[ENBD] 2.5.46 update

Peter T. Breuer enbd@lists.community.tummy.com
Tue, 12 Nov 2002 21:23:55 +0100 (MET)


"A month of sundays ago Tad Kollar wrote:"
> Using nosmp breaks things to the point where the kernel can't finish booting - 
Weird. What about the maxcpus=0 option?

> it gets to the hard drive check and locks up. If you still want me to try a 
> non-smp kernel, I'll recompile and see if that fares any better...

It would be worth it.

> > Yes. Try that. I'm not going to read the blkdev_dequeue function, but I 
> > suspect that might be it.
> 
> Okay, now there's an oops instead of a lockup:

Nice. Might give a clue ...

> NBD #4892[0]: nbd_init Network Block Device originally by pavel@elf.mj.gts.cz
> NBD #4893[0]: nbd_init Network Block Device port to 2.0 by ptb@it.uc3m.es
> NBD #4895[0]: nbd_init Network Block Device move networking to user space by 
> amarin@it.uc3m.es
> NBD #4897[0]: nbd_init Enhanced Network Block Device 2.4.30 $Date: 2002/11/04 
> 01:08:08 $ by ptb@it.uc3m.es
> NBD #4915[0]: nbd_init registered device at major 43
> NBD #3657[0]: nbd_find nbd_find called with part = 0x0
> NBD #3657[1]: nbd_find nbd_find called with part = 0x0
> NBD #3657[2]: nbd_find nbd_find called with part = 0x0
> NBD #2442[0]: nbd_set_sock increased socket count to 1
> NBD #2442[1]: nbd_set_sock increased socket count to 2
> NBD #3657[3]: nbd_find nbd_find called with part = 0x0
> NBD #3623[0]: nbd_media_changed nbd_media_changed called on nda
> NBD #3631[0]: nbd_revalidate revalidate called on nda
> NBD #3631[1]: nbd_revalidate revalidate called on nda
>   nda:------------[ cut here ]------------
> kernel BUG at drivers/block/ll_rw_blk.c:1476!

Aha! 1476 ...

          if (rl) {
                int rw = 0;

****            BUG_ON(!list_empty(&req->queuelist));

                list_add(&req->queuelist, &rl->free);

The queuelist in the req itself is not empty. That's weird.
That should be a couple of fields with space for a prev and next
pointer. and nonempty means that they don't point to the same struct
(trivial circle), but instead at something else, so the request things
it's on a list of some kind.

I'd like to know what list. I suppose one can't find out. 
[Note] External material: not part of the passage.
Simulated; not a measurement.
{"formula": "Ba3Cu", "space_group": "Cmcm", "property": "one free layer's structure and bands, and the energy to peel it off the crystal", "method": {"name": "r²SCAN+rVV10", "program": "dft", "known_error": "In our tests its exfoliation energies lay within the wide scatter of measurements for three crystals and 35% under the one measurement for a fourth, and of gapless layers only graphene has been compared, whose work function it put 0.3 eV too low."}, "notes": ["The layer's values leave out spin–orbit coupling.", "The layer was relaxed with about 14 Å of vacuum between its images, keeping its symmetry, and wasn't tested for distortions or unstable vibrations. Its cell is converged to about 0.3% by its stress, with any steps made between relaxations in fixed cells.", "The space group and the ground state are the bulk crystal's, as are the sizes of the errors in the later notes, though their warnings about the method hold for the layer too.", "The remaining notes are on the crystal's structure and ground state.", "r²SCAN+rVV10 can give a metal moments that are too large, or that the real one lacks, and can choose the wrong order."], "caution": "Some of these results are doubtful; see the notes after them.", "structure": {"free_layer": {"layer_group_in_its_standard_setting": "pmmn", "cell": {"a": 4.263, "b": 11.911, "gamma": 90.0}, "columns": ["element", "x", "y", "height_Å"], "atoms": [["Ba", 0.75, 0.25, -2.134], ["Ba", 0.25, 0.5798, -1.597], ["Ba", 0.25, 0.9202, -1.597], ["Ba", 0.75, 0.0798, 1.597], ["Ba", 0.75, 0.4202, 1.597], ["Ba", 0.25, 0.75, 2.134], ["Cu", 0.75, 0.75, -0.182], ["Cu", 0.25, 0.25, 0.182]], "relaxed_in": "r²SCAN+rVV10"}, "bulk_crystal": {"cell": {"a": 4.391, "b": 14.537, "c": 11.585}, "sites": [["Ba", "4c", 0, 0.0939, 0.25], ["Ba", "8f", 0, 0.3596, 0.0785], ["Cu", "4c", 0, 0.7573, 0.25]], "relaxed_in": "r²SCAN+rVV10", "starting_structure": "a calculated one from the Alexandria database"}}, "values": {"exfoliation_energy_meV_per_Å2": 44.2, "exfoliation_energy_meV_per_atom": 281, "layer_band_gap_eV": 0.0, "layer_states_at_fermi_level_per_eV_per_atom": 1.19, "layer_work_function_eV": 2.56, "layer_magnetic_order": null, "layer_thickness_between_outermost_nuclei_Å": 4.27, "layer_strain_when_freed_percent": {"least": -2.9, "greatest": 2.8}, "layer_spacing_in_the_crystal_Å": 7.27, "shortest_contact_between_layers_Å": 4.47}, "ground_state": {"method": "r²SCAN+rVV10", "program": "dft", "energy_above_hull_meV_per_atom": 62, "magnetic_order": "ferromagnetic", "kind_of_order_is_decided_in_this_method": false}, "notes_on_the_results": {"notes": ["Those differ slightly, which adds to the error of any difference between the runs, and can by itself fail a check.", "The crystal's moments died in the free layer, and its values are without them. But its runs passed through a lower state on the way, so it may well be magnetic, and no order is given.", "The shortest contact between the crystal's layers is Ba–Ba, which may be partly a chemical bond, unlike those in the van der Waals crystals of our tests.", "The remaining notes are on the crystal's structure and ground state.", "The magnetic order is undecided, since a rougher run with opposed spins, which are slight within the atomic spheres, ended near or below parallel spins and wasn't followed up."]}, "run_times": {"this_property": ["r²SCAN+rVV10 single point, 12 runs (8 atoms, 585 k-points, spin-polarised): 85 s to 5.2 min each on 16 vCPUs (AMD EPYC), summing to 37 min.", "r²SCAN+rVV10 single point, 4 runs (8 atoms, 65 k-points, spin-polarised, cell with vacuum): 2.6 to 5.7 min each on 16 vCPUs (AMD EPYC), summing to 17 min.", "r²SCAN+rVV10 single point (8 atoms, 65 k-points, cell with vacuum): 62 s on 4 vCPUs (AMD EPYC).", "r²SCAN+rVV10 relaxation in a fixed cell, 5 runs (8 atoms, 65 k-points, cell with vacuum): from 63 s (4 steps) to 2.1 min (6 steps) on 16 vCPUs (AMD EPYC), summing to 8.0 min.", "r²SCAN+rVV10 single point with band energies (8 atoms, 65 k-points, bands at 84 k-points, cell with vacuum): 45 s on 16 vCPUs (AMD EPYC).", "Together these used 17 vCPU-hours."]}}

The req's been off our slot queue, for a whole microsecond or so.
We just did "list_del (&req->queuelist);" immediately above it in
the nbd_commit code. Surely that's makes the list empty!

I don't understand how list_del can immediately be followed by
!list_empty  !!

If you can look at list.c too, maybe we might see how.

Oh. I see where the lockup came from before. blk_put_request
now takes the queue lock. So it was wrong to lock it also in
nbd_end_request_lock, or rather, it was wrong to call
nbd_end_request_lock. But I don't know if a lock is still required
around the other end_request operations.  At any rate, it is now
impossible to call end_request with the queue lock held, so 
all calls to nbd_end_request_lock should become nbd_end_request
instead.


Peter